## Archive for September 10, 2013

### Mathematical Discoveries

It’s not everyday that a new mathematical discovery is made. It’s been three years since Perelman proved the Poincaré conjecture, and it was a decade-and-a-half before that when Wiles announced-retracted-resubmitted his proof of Fermat’s Last Theorem. So I was ecstatic when I heard the recent news:

*Nation’s Math Teachers Introduce 27 New Trig Functions*

My favorite new function: *pomen*.

My favorite old functions from the farm: *swine* and *coswine*.

And in case you didn’t make it to the end of that article, I wholeheartedly agree with the last line: “factoring will be cut from the math curriculum entirely because it’s ‘annoying and too fucking hard sometimes.'”

One of my favorite not-in-the-regular-curriculum classroom activities is to tell students that mathematicians have discovered a new integer between 3 and 4. Named after its discoverer, the new integer is called *bleem*, so counting now proceeds as 1, 2, 3, bleem, 4, 5, …

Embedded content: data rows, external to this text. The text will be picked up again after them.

Simulation summary

Task: estimate the PBEsol result for Fe6AlSi (P4/mmm) (remark: without LO-TO splitting).
Answer: highest phonon wavenumber at q = 0 (without LO–TO splitting) 370 cm-1

Q: What does PET-OMat-S (machine-learned potential) give for IrNi3Ag6Al2 (#156) (remark: without LO-TO splitting)?
A: The highest phonon wavenumber at q = 0 (without LO–TO splitting) is 278 cm-1.

Task: estimate the SevenNet-0 (machine-learned potential) result for NiZn7 (Fm-3m) (remark: without LO-TO splitting).
Answer: highest phonon wavenumber at q = 0 (without LO–TO splitting) 204 cm-1

Q: What does PET-OMat-S (machine-learned potential) give for TiRhPdGa (#216) (remark: without LO-TO splitting)?
A: The highest phonon wavenumber at q = 0 (without LO–TO splitting) is 204 cm-1.

Task: estimate the MEAM (force field) result for Mn2Fe2Ni3 (#44) (remark: without LO-TO splitting).
Answer: highest phonon wavenumber at q = 0 (without LO–TO splitting) 291 cm-1

Q: What does SevenNet-l3i5+D3(BJ) (machine-learned potential) give for BiTeF (P3m1) (remark: without LO-TO splitting)?
A: The highest phonon wavenumber at q = 0 (without LO–TO splitting) is 195 cm-1.

Task: estimate the MACE-MPA-0 (machine-learned potential) result for Ba2MgCd4Al3 (#115) (remark: without LO-TO splitting).
Answer: highest phonon wavenumber at q = 0 (without LO–TO splitting) 200 cm-1

Task: estimate the PET-OMAD-S (machine-learned potential) result for TlPbSbBr6 (#149) (remark: without LO-TO splitting).
Answer: highest phonon wavenumber at q = 0 (without LO–TO splitting) 146 cm-1

Q: What does r2SCAN give for uranium borocarbide (UBC) (#63) (under biaxial strain of +2.4% in the (001) plane, other dimensions fixed) (remark: without LO-TO splitting)?
A: The highest phonon wavenumber at q = 0 (without LO–TO splitting) is 904 cm-1.

Task: estimate the PET-OMat-S+D3(BJ) (machine-learned potential) result for Ba5MgTe5S (Cm) (remark: without LO-TO splitting).
Answer: highest phonon wavenumber at q = 0 (without LO–TO splitting) 221 cm-1

Q: What does rev-vdW-DF2 give for LiH3NCl (P21) (remark: without LO-TO splitting)?
A: The highest phonon wavenumber at q = 0 (without LO–TO splitting) is 3427 cm-1.

Task: estimate the PBEsol result for Ba2BiAsO6 (Fm-3m) (remark: without LO-TO splitting).
Answer: highest phonon wavenumber at q = 0 (without LO–TO splitting) 679 cm-1

Task: estimate the MACE-MPA-0 (machine-learned potential) result for Mo2RhCo (#123) (remark: without LO-TO splitting).
Answer: highest phonon wavenumber at q = 0 (without LO–TO splitting) 206 cm-1

Task: estimate the SevenNet-0+D3(BJ) (machine-learned potential) result for Zn2AlNS2 (#36) (remark: without LO-TO splitting).
Answer: highest phonon wavenumber at q = 0 (without LO–TO splitting) 688 cm-1

Task: estimate the SevenNet-l3i5 (machine-learned potential) result for WCrPt2 (#65) (remark: not the ground state; without LO-TO splitting).
Answer: highest phonon wavenumber at q = 0 (without LO–TO splitting) 240 cm-1

Q: What does PET-OMAD-S (machine-learned potential) give for Ti8PdAuZn2 (I4/mmm) (remark: without LO-TO splitting)?
A: The highest phonon wavenumber at q = 0 (without LO–TO splitting) is 290 cm-1.

Task: estimate the PET-OMAD-S+D3(BJ) (machine-learned potential) result for C10H4N2S2 (P-1) (at 4 GPa) (remark: without LO-TO splitting).
Answer: highest phonon wavenumber at q = 0 (without LO–TO splitting) 3148 cm-1

Task: estimate the PBEsol result for Ca2Ni3 (#164) (remark: without LO-TO splitting).
Answer: highest phonon wavenumber at q = 0 (without LO–TO splitting) 296 cm-1

Q: What does EAM (force field) give for Cu2Co2Al7 (#12) (remark: doubtful: it relaxed to a cell whose proportions differ from the given one's by over 8%; without LO-TO splitting)?
A: The highest phonon wavenumber at q = 0 (without LO–TO splitting) is 332 cm-1.

Q: What does MACE-MPA-0 (machine-learned potential) give for Pt2Pd2GeSi3 (#6) (remark: without LO-TO splitting)?
A: The highest phonon wavenumber at q = 0 (without LO–TO splitting) is 342 cm-1.

Task: estimate the PET-OMat-S (machine-learned potential) result for Li2GeTe3 (Imm2) (remark: without LO-TO splitting).
Answer: highest phonon wavenumber at q = 0 (without LO–TO splitting) 324 cm-1

Task: estimate the PET-OMat-S+D3(BJ) (machine-learned potential) result for Ba4Au2AsP (#10) (remark: without LO-TO splitting).
Answer: highest phonon wavenumber at q = 0 (without LO–TO splitting) 203 cm-1

Task: estimate the PET-OMat-S (machine-learned potential) result for Hf6Al2PN (#12) (remark: without LO-TO splitting).
Answer: highest phonon wavenumber at q = 0 (without LO–TO splitting) 542 cm-1

Q: What does PET-OMat-S (machine-learned potential) give for Mo5Al2C2N (#166) (remark: without LO-TO splitting)?
A: The highest phonon wavenumber at q = 0 (without LO–TO splitting) is 639 cm-1.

I then give students the following exercises:

- bleem + 2 = ___
- 11 – bleem = ___
- 3 + 7 = ___
- 5 + 8 = ___
- 6 – 1 = ___
- 2 × bleem = ___
- 1 × 6 = ___
- 4 × 8 = ___
- 9 ÷ 2 = ___
- 24 ÷ 4 = ___

It’s much cooler if you tell students that they haven’t yet assigned a symbol to this new integer, and then let the class decide what symbol should be used. You can then use the symbol instead of writing “bleem” in all of the exercises. (The best suggestion made by a student was to use 4 as the symbol for bleem, then use 5 to replace 4, use 6 to replace 5, and so on.)

Good luck with the problems above. And no, an answer key will not be provided.